Though Prime Minister KP Sharma Oli-government had denied the allegations, last month, Shahi, leader of opposition in Karnali Province, had said China had erected a pillar and the government officials had said they were not consulted about such issues.
"The Junge Pillar 12 has been recently erected by China. The government officials say they have not been consulted about such issues. The Pillars 5.1 and 6.1 have been enclosed as there are Chinese security forces," he said.
After Shahi's briefing to the press and submission of the report to the government, China has not only protested it as biased, the Chinese Embassy in Kathmandu responded to it aggressively by writing a letter to the Nepali Congress party.
The Nepal opposition leader in his interview stated that China's response could jeopardise Nepali Congress' relationship with China as well as negatively impact the Nepal-China relationship, while terming the letter sent by the Chinese Embassy as 'undiplomatic'.
"The language used in the Embassy's letter looks like a threat and it seems to undermine my position and personality," he told Khabarhub.
He mentioned that China had constructed nine buildings in Lolungjong, Hilsa, which remained in Nepali territory, as Nepal had built a road 2 km from Lolungjong in 2009.
China had also arranged to make the Chinese time appear in Nepali territory, which was 4 km from Nepal-China border. As the area shows the Chinese time zone, Nepali choppers cannot fly to their own area.
"The Chinese officials had come to the steep sides at Gappudocha and had confessed China's land does not reach up to the point we were constructing the road then. The road lies 2 km west-north from the place China has constructed the buildings now," he said.
He further stated that while the Nepal government said the land was not encroached, when his team reached the site, they saw the border is encroached, as the buildings constructed in Lolungjong could be seen from Pillar 12 in the hills of Limi Lapcha.

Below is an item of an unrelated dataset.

Calculations on ruthenium cluster (n = 3) on a bare TiN(111) substrate with an titanium-terminated surface (lowest-energy 2D structure, lying flat) with PBEsol (remark: includes a change of the slab's own moment; the slab's magnetism may be an artefact) yield a shortest Ru-Ru internuclear distance in the cluster of 2.94 Å, a d_min to surface Ti of 2.31 Å, a net Bader charge of the cluster of -2.89 e, a total Hirshfeld spin moment of the cluster of 0.0 Bohr magnetons and a binding energy of the cluster to the surface, relative to the free cluster in the same frozen geometry (positive if bound) of 18.55 eV. With r²SCAN+rVV10, we obtain for Ru_6/α-cristobalite SiO2(101) with 4.9 single Si–OH groups per nm² (lowest-energy 2D structure, lying flat) (remark: the program warned about an electronic state; the flat form isn't level) a shortest Ru-Ru internuclear distance in the cluster of 2.14 Å, a d_min to surface O of 2.15 Å, a net Bader charge of the cluster of 0.18 e, a total Hirshfeld spin moment of the cluster of 3.8 Bohr magnetons and a binding energy of the cluster to the surface, relative to the free cluster in the same frozen geometry (positive if bound) of 2.30 eV. Calculations on a supported Ru_5 cluster on bare c-TaN(100) with a distorted substrate (lowest-energy non-flat-lying structure) with PBEsol (remark: a soft, vacancy-free slab, unlike the real crystal) yield a shortest Ru-Ru internuclear distance in the cluster of 2.46 Å, a d_min to surface N of 2.00 Å, a net Bader charge of the cluster of -0.99 e, a total Hirshfeld spin moment of the cluster of 0.0 Bohr magnetons and a binding energy of the cluster to the surface, relative to the free cluster in the same frozen geometry (positive if bound) of 13.33 eV.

"While observing through GPS at the pillar, we find it arranged in such a way that two kilometers inward Nepal is depicted as a Chinese area. It should have shown China on the next side of the pillar and Nepal on another side of it, but it is not so there," Shahi said in his interview with Khabarhub.
Criticising the Nepal government's silence over the report, Shahi lamented that the government has expressed its loyalty to China by not claiming Nepal's land, and even government officials who have been there are reluctant to speak about it.
"We have submitted the letter of public concern requesting the government to send a team of experts to talk with China. We submitted it to Prime Minister KP Oli, but we have not got any response to date," he said.
The parliamentary leader also said he will resign from his post if his findings are proven wrong, and challenged China to provide evidence that it had not encroached Nepal's land.
Shahi appealed that Nepali Congress should express concern over the matter through the Chinese Ambassador in Kathmandu.